Nature’s Crayons

By Anita Sanchez

There’s a chemical that is found in every green plant--every tree, grass blade, bush, cactus, moss, rosebush, whatever. It’s called chlorophyll, a green pigment that absorbs just the right wavelength of sunlight to jumpstart the complex chemical process, photosynthesis, whereby plants make food. Chlorophyll enables plants to transform air, sunlight, and water into sugars that nourish the plant and anything that eats it. Chlorophyll is, really, the basis of life on this planet.

Chlorophyll is also the stuff that puts grass stains on the knees of your pants. It’s a pigment, remember, which is basically paint. It’s the reason plants all over the world are green and not pink or blue. And it occurred to me one day, as I was fruitlessly trying to scrub the indelible stains from my favorite jeans—could this remarkably persistent green coloring somehow be used as an art material?

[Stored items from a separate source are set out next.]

Relaxed structures: LuGe2TaO8

In LuGe2TaO8, one O atom in 16 (site 2 of 2) was replaced by N or S. All runs used one cell of 24 atoms, in which the atoms and the lattice relaxed.

LuGe2TaO8 (I-4), relaxed in HSE06:
{"group": "I-4", "cell": {"a": 4.843, "c": 10.604}, "sites": [["Ge", "2a", 0, 0, 0], ["Ge", "2d", 0, 0.5, 0.75], ["Lu", "2c", 0, 0.5, 0.25], ["O", "8g", 0.1591, 0.7662, 0.6623], ["O", "8g", 0.1851, 0.2714, 0.0736], ["Ta", "2b", 0, 0, 0.5]]}

LuGe2TaO8 (I-4), relaxed in r2SCAN+rVV10:
{"group": "I-4", "cell": {"a": 4.837, "c": 10.57}, "sites": [["Ge", "2b", 0, 0, 0.5], ["Ge", "2c", 0, 0.5, 0.25], ["Lu", "2d", 0, 0.5, 0.75], ["O", "8g", 0.1608, 0.2339, 0.1622], ["O", "8g", 0.1846, 0.7283, 0.5746], ["Ta", "2a", 0, 0, 0]]}

N substituting for O (site 2 of 2) in LuGe2TaO8 (I-4), 1 in 16, spin-polarized, relaxed in HSE06:
24
Lattice="-2.479 2.3981 -5.3217 2.4152 -2.4569 -5.3193 -4.8602 -4.8208 -0.0563" pbc="T T T"
Ge -0.127 -0.101 -10.607
O -3.56 -3.188 -8.926
O -1.299 -1.649 -8.948
Ge -0.057 -2.452 -7.981
Ge -4.89 -2.438 -8.03
O -0.816 -3.754 -7.077
O -5.661 -3.745 -7.127
O -4.155 -1.149 -7.069
O 0.742 -1.187 -7.047
O -3.368 -3.753 -6.15
O -1.578 -1.15 -6.137
Ta -0.047 -4.888 -5.352
Ta -0.023 -0.062 -5.353
Ge -2.477 -2.458 -5.333
N -5.979 -3.317 -4.587
O -1.126 -3.322 -4.568
O -3.788 -1.53 -4.571
O 1.065 -1.552 -4.529
O -3.686 -4.061 -3.64
O -1.168 -0.73 -3.622
Lu -4.866 -2.437 -2.694
Lu -0.012 -2.421 -2.667
O -3.989 -3.531 -0.789
O -0.946 -1.315 -0.828

N substituting for O (site 2 of 2) in LuGe2TaO8 (I-4), 1 in 16, spin-polarized, relaxed in PBEsol:
24
Lattice="-2.4826 2.3963 -5.2994 2.4193 -2.4591 -5.2992 -4.8625 -4.8159 -0.0577" pbc="T T T"
Ge -0.121 -0.119 -10.545
O -3.555 -3.207 -8.896
O -1.298 -1.632 -8.928
Ge -4.89 -2.436 -8.002
Ge -0.057 -2.454 -7.948
O -5.685 -3.737 -7.088
O -0.838 -3.759 -7.045
O 0.751 -1.179 -7.018
O -4.145 -1.143 -7.036
O -3.373 -3.754 -6.154
O -1.576 -1.149 -6.128
Ta -0.047 -4.889 -5.339
Ge -2.479 -2.462 -5.307
Ta -0.024 -0.055 -5.327
N -5.978 -3.338 -4.554
O -1.115 -3.325 -4.532
O -3.794 -1.52 -4.536
O 1.068 -1.545 -4.49
O -3.677 -4.032 -3.645
O -1.164 -0.753 -3.606
Lu -4.874 -2.441 -2.69
Lu -0.007 -2.422 -2.653
O -3.992 -3.526 -0.802
O -0.957 -1.312 -0.849

N substituting for O (site 2 of 2) in LuGe2TaO8 (I-4), 1 in 16, spin-polarized, relaxed in r2SCAN:
24
Lattice="-2.4793 2.4015 -5.3248 2.4169 -2.4557 -5.321 -4.8637 -4.8245 -0.0536" pbc="T T T"
Ge -0.123 -0.098 -10.609
O -3.56 -3.192 -8.925
O -1.299 -1.642 -8.949
Ge -0.058 -2.452 -7.982
Ge -4.892 -2.437 -8.032
O -0.826 -3.754 -7.082
O -5.671 -3.742 -7.13
O 0.747 -1.184 -7.054
O -4.15 -1.148 -7.073
O -3.367 -3.756 -6.156
O -1.581 -1.145 -6.143
Ta -0.047 -4.889 -5.353
Ta -0.023 -0.056 -5.353
Ge -2.477 -2.457 -5.334
N -5.979 -3.319 -4.584
O -1.122 -3.319 -4.565
O -3.791 -1.531 -4.567
O 1.066 -1.552 -4.525
O -3.686 -4.055 -3.637
O -1.169 -0.74 -3.618
Lu -4.872 -2.439 -2.695
Lu -0.012 -2.421 -2.667
O -3.995 -3.531 -0.792
O -0.946 -1.317 -0.833

N substituting for O (site 2 of 2) in LuGe2TaO8 (I-4), 1 in 16, spin-polarized, relaxed in r2SCAN+rVV10:
24
Lattice="-2.4726 2.3969 -5.3023 2.4141 -2.4507 -5.3001 -4.8547 -4.8154 -0.0515" pbc="T T T"
Ge -0.119 -0.098 -10.566
O -3.55 -3.187 -8.889
O -1.294 -1.638 -8.917
Ge -4.88 -2.433 -7.997
Ge -0.056 -2.448 -7.949
O -5.66 -3.735 -7.096
O -0.824 -3.746 -7.048
O 0.749 -1.182 -7.024
O -4.139 -1.145 -7.04
O -3.358 -3.747 -6.136
O -1.576 -1.144 -6.123
Ta -0.044 -4.878 -5.331
Ge -2.47 -2.452 -5.311
Ta -0.02 -0.055 -5.33
N -5.967 -3.313 -4.56
O -1.118 -3.311 -4.54
O -3.78 -1.528 -4.541
O 1.067 -1.549 -4.502
O -3.678 -4.046 -3.626
O -1.166 -0.74 -3.605
Lu -4.862 -2.435 -2.682
Lu -0.011 -2.417 -2.656
O -3.988 -3.526 -0.792
O -0.944 -1.312 -0.836

S substituting for O (site 2 of 2) in LuGe2TaO8 (I-4), 1 in 16, relaxed in HSE06:
24
Lattice="-2.5114 2.394 -5.3566 2.4299 -2.5813 -5.4048 -4.878 -4.9117 -0.1232" pbc="T T T"
O -3.6 -3.333 -9.061
O -1.459 -1.887 -8.965
Ge -4.927 -2.591 -8.152
Lu -2.331 -4.922 -8.105
Lu -2.517 -0.183 -8.065
O -5.633 -4.001 -7.3
O -0.735 -3.827 -7.197
O -4.184 -1.32 -7.155
O 0.959 -1.516 -7.064
O -3.382 -3.907 -6.222
O -1.533 -1.258 -6.209
Ge 2.083 -2.385 -5.76
Ta -0.044 -5.022 -5.449
Ge -2.491 -2.57 -5.428
Ta -0.051 -0.157 -5.408
O -1.136 -3.464 -4.684
S -6.232 -3.334 -4.593
O -3.747 -1.579 -4.635
O 1.009 -1.614 -4.594
O -3.749 -4.189 -3.651
O -1.138 -0.926 -3.661
Ge -2.422 -0.003 -2.845
O -4.007 -3.427 -0.869
O -0.938 -1.439 -0.826

S substituting for O (site 2 of 2) in LuGe2TaO8 (I-4), 1 in 16, relaxed in PBEsol:
24
Lattice="-2.5171 2.4011 -5.3327 2.4323 -2.5768 -5.3739 -4.8822 -4.9105 -0.1188" pbc="T T T"
O -3.605 -3.347 -9.014
O -1.49 -1.866 -8.935
Lu -2.335 -4.91 -8.056
Ge -4.938 -2.58 -8.115
Lu -2.525 -0.171 -8.022
O -5.66 -3.993 -7.256
O -0.753 -3.805 -7.145
O -4.178 -1.309 -7.102
O 0.962 -1.487 -7.021
O -3.389 -3.909 -6.207
O -1.533 -1.246 -6.193
Ge 2.094 -2.386 -5.726
Ta -0.036 -5.016 -5.416
Ge -2.492 -2.567 -5.398
Ta -0.043 -0.158 -5.382
O -1.136 -3.466 -4.63
S -6.238 -3.339 -4.555
O -3.752 -1.565 -4.589
O 1.015 -1.614 -4.543
O -3.762 -4.166 -3.644
O -1.131 -0.937 -3.645
Ge -2.434 0.01 -2.849
O -4.001 -3.422 -0.874
O -0.931 -1.451 -0.842

S substituting for O (site 2 of 2) in LuGe2TaO8 (I-4), 1 in 16, relaxed in r2SCAN:
24
Lattice="-2.5178 2.3998 -5.3621 2.4277 -2.5782 -5.4023 -4.8833 -4.9154 -0.123" pbc="T T T"
O -3.609 -3.333 -9.059
O -1.473 -1.874 -8.966
Ge -4.939 -2.587 -8.156
Lu -2.342 -4.918 -8.104
Lu -2.528 -0.175 -8.069
O -5.651 -4.002 -7.311
O -0.75 -3.818 -7.199
O -4.19 -1.315 -7.157
O 0.957 -1.508 -7.065
O -3.389 -3.908 -6.229
O -1.544 -1.254 -6.215
Ge 2.083 -2.383 -5.76
Ta -0.046 -5.022 -5.447
Ge -2.497 -2.572 -5.428
Ta -0.057 -0.156 -5.411
O -1.136 -3.46 -4.677
S -6.24 -3.333 -4.598
O -3.754 -1.577 -4.632
O 1.009 -1.615 -4.587
O -1.142 -0.932 -3.657
O -3.753 -4.18 -3.648
Ge -2.43 0.002 -2.851
O -4.013 -3.425 -0.872
O -0.937 -1.444 -0.833

S substituting for O (site 2 of 2) in LuGe2TaO8 (I-4), 1 in 16, relaxed in r2SCAN+rVV10:
24
Lattice="-2.5127 2.4016 -5.339 2.4228 -2.5657 -5.3725 -4.8748 -4.9063 -0.116" pbc="T T T"
O -3.603 -3.317 -9.012
O -1.476 -1.86 -8.927
Lu -2.339 -4.897 -8.057
Ge -4.934 -2.573 -8.114
Lu -2.525 -0.164 -8.03
O -5.641 -3.986 -7.269
O -0.752 -3.795 -7.152
O -4.185 -1.304 -7.114
O 0.952 -1.489 -7.025
O -3.38 -3.893 -6.197
O -1.538 -1.243 -6.191
Ge 2.082 -2.372 -5.731
Ta -0.043 -5.006 -5.413
Ge -2.486 -2.556 -5.403
Ta -0.049 -0.149 -5.382
O -1.138 -3.447 -4.639
S -6.23 -3.321 -4.568
O -3.742 -1.569 -4.601
O 1.011 -1.61 -4.554
O -3.757 -4.173 -3.628
O -1.142 -0.927 -3.64
Ge -2.429 0.008 -2.839
O -4.006 -3.418 -0.867
O -0.931 -1.442 -0.835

So I try it. A handful of clover and dandelion leaves, rubbed firmly on white paper, leave a startlingly bright green stripe. Nature’s crayon. Hmmm. This is sort of fun. I experiment with other wild pigments. Yellow dandelion flowers give a sunny yellow stripe. Raspberries yield psychedelic purple. Wild grapes provide a rich plum color. Blueberries are disappointing: just beige goop. I haven’t experimented with apples yet.

Why, you may ask, is this entertaining but trivial idea so important, worthy of a newsletter article? Because, for children these days, nature is something you Just Don’t Touch. During field trips, when I ask students what they think the most important rule of the Arboretum is, they one and all chorus, “Don’t touch anything!!!” Think about it—wasn’t that the rule on every field trip you ever went on? “You see with your eyes, boys and girls. Please don’t touch!”

But kids need to touch the real world. They need to pick grass blades, and fool around with dandelions, and count the petals on daisies to discover if “he loves me or he loves me not.” They need to get their fingers stained with wild grapes and raspberries and get wet and muddy and grass-stained. But it’s getting harder to persuade kids to do these things. Fear of germs, ticks, rabies, germs, strangers, germs . . . . Kids don’t mess around much with nature any more. But there’s something about crayons that no kid can resist.

So, parents, grandparents, aunts and uncles: this summer, give it a try. On some rainy day or during a dull picnic, get a big sheet of paper. Grab some clover and dandelion leaves and paint that chlorophyll all over the place. Pick some dandelions and paint bold yellow suns. Experiment with some other colors, too—purple lilacs, red tulip petals, orange day lilies. There’s a whole Crayola box out there along the trails and in the gardens.